The diplomatic sources said that with Colonel Gaddafi now having such a hold on Mr Mugabe, Zimbabwe was facing the equivalent of “colonial bankruptcy”. The Libyan leader, with his ambition of becoming a pan-African leader, has been engaged in acquiring substantial assets in Zimbabwe for some time.

It was reported earlier this year that Colonel Gaddafi had acquired a significant shareholding in Noczim, Zimbabwe’s state-owned energy company. He was also given a controlling interest in the oil pipeline that runs to Zimbabwe from Beira in Mozambique and in two of the country’s biggest oil refineries.
Colonel Gaddafi had also made it clear that he wanted shares in a state-owned hotel at Victoria Falls and the Sheraton Hotel in Harare, the capital. He was also understood to have presented a gift of £ 1.3 mm to Mr Mugabe’s Zanu (PF) party, even though there was supposed to be a ban on any political party receiving foreign donations.
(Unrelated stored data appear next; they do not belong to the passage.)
Relaxed structures: HfWSe5

In HfWSe5 at 2.5 GPa, every Hf atom was replaced by Ti or V. Each began in the structure of HfWSe5, and the atoms and the lattice relaxed at 2.5 GPa within its symmetry.

HfWSe5 (Pmn21), at 2.5 GPa, relaxed in PBEsol (SIESTA):
{"group": "Pmn2_1", "cell": {"a": 4.875, "b": 5.048, "c": 16.34}, "sites": [["Hf", "2a", 0, 0.9552, 0.8436], ["Se", "2a", 0, 0.4433, 0.1651], ["Se", "2a", 0, 0.4692, 0.8625], ["Se", "2a", 0, 0.9532, 0.0049], ["Se", "2a", 0, 0.9768, 0.6767], ["Se", "2a", 0, 0.9805, 0.3031], ["W", "2a", 0, 0.887, 0.1441]]}

TiWSe5 (Pmn21), at 2.5 GPa, relaxed in PBE (Quantum ESPRESSO):
{"group": "Pmn2_1", "cell": {"a": 4.572, "b": 5.943, "c": 14.85}, "sites": [["Se", "2a", 0, 0.0292, 0.9986], ["Se", "2a", 0, 0.468, 0.8552], ["Se", "2a", 0, 0.542, 0.1574], ["Se", "2a", 0, 0.9064, 0.6724], ["Se", "2a", 0, 0.9911, 0.3236], ["Ti", "2a", 0, 0.8411, 0.8434], ["W", "2a", 0, 0.9164, 0.1494]]}

VWSe5 (Pmn21), at 2.5 GPa, spin-polarized, relaxed in PBE (Quantum ESPRESSO):
{"group": "Pmn2_1", "cell": {"a": 4.531, "b": 5.88, "c": 14.817}, "sites": [["Se", "2a", 0, 0.0284, 0.9977], ["Se", "2a", 0, 0.5021, 0.8561], ["Se", "2a", 0, 0.5128, 0.1487], ["Se", "2a", 0, 0.9358, 0.6809], ["Se", "2a", 0, 0.9831, 0.3192], ["V", "2a", 0, 0.8676, 0.8496], ["W", "2a", 0, 0.8927, 0.1479]]}

VWSe5 (Pmn21), at 2.5 GPa, spin-polarized, relaxed in PBEsol (SIESTA):
{"group": "Pmn2_1", "cell": {"a": 4.553, "b": 5.628, "c": 14.804}, "sites": [["Se", "2a", 0, 0.0199, 0.9979], ["Se", "2a", 0, 0.4817, 0.8519], ["Se", "2a", 0, 0.4919, 0.1527], ["Se", "2a", 0, 0.9387, 0.6799], ["Se", "2a", 0, 0.9831, 0.3205], ["V", "2a", 0, 0.8647, 0.8482], ["W", "2a", 0, 0.8881, 0.1489]]}
Relaxed structures from a DFT study of gaseous SbF3; name: antimony trifluoride

They can include metastable forms and fragments. An ion may have rearranged or come apart. Learned potentials proposed many of the starting structures.

The neutral form of SbF3 (3 F and 1 Sb atoms, singlet), relaxed in ωB97X-D3(BJ):
4
pbc="F F F"
Sb -0.617 -0.044 -0.418
F 0.981 -0.922 -0.906
F 0.22 1.606 -0.05
F -0.584 -0.64 1.373

The cation of SbF3 (3 F and 1 Sb atoms, charge +1, doublet), relaxed in ωB97X-D3(BJ):
4
pbc="F F F"
Sb -0.348 -0.123 -0.399
F 1.314 -0.871 -0.634
F -0.056 1.683 -0.222
F -0.911 -0.689 1.256

The anion of SbF3 (3 F and 1 Sb atoms, charge -1, doublet), relaxed in ωB97X-D3(BJ):
4
pbc="F F F"
Sb -0.287 0.341 0.377
F 0.664 -0.793 -0.881
F 0.378 1.892 -0.819
F -0.756 -1.439 1.322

Mr Mugabe was alleged to have given 10,000 Zimbabwean passports to Libyan citizens, making it easier for them to travel abroad. Up to 1,500 Libyans were said to have been given homes, work permits and jobs in Zimbabwe. The diplomatic sources said that the Libyan leader’s wholesale asset-grabbing in Zimbabwe was part of his dream of spreading his personal power and influence in Africa.

One of the consequences of the deal with Mr Mugabe was that Tamoil now faces a serious problem in funding an upgrade of an oil pipeline which runs from Genoa, in Italy, to Collombey, in Switzerland. The Swiss authorities have said that they want the 212-mile pipeline moved deeper because at present it is only one metre below road surfaces and runs close to the St Bernard tunnel. After the recent fires in the Mont Blanc and St Gothard tunnels, the Swiss are concerned that Tamoil’s pipeline might pose a risk.
The diplomatic sources said that Tamoil might not be able to afford the upgrade, because of Colonel Gaddafi’s deal with Zimbabwe. An official at Tamoil in London said he was concerned only with “business matters” and was not involved in the politics of the industry.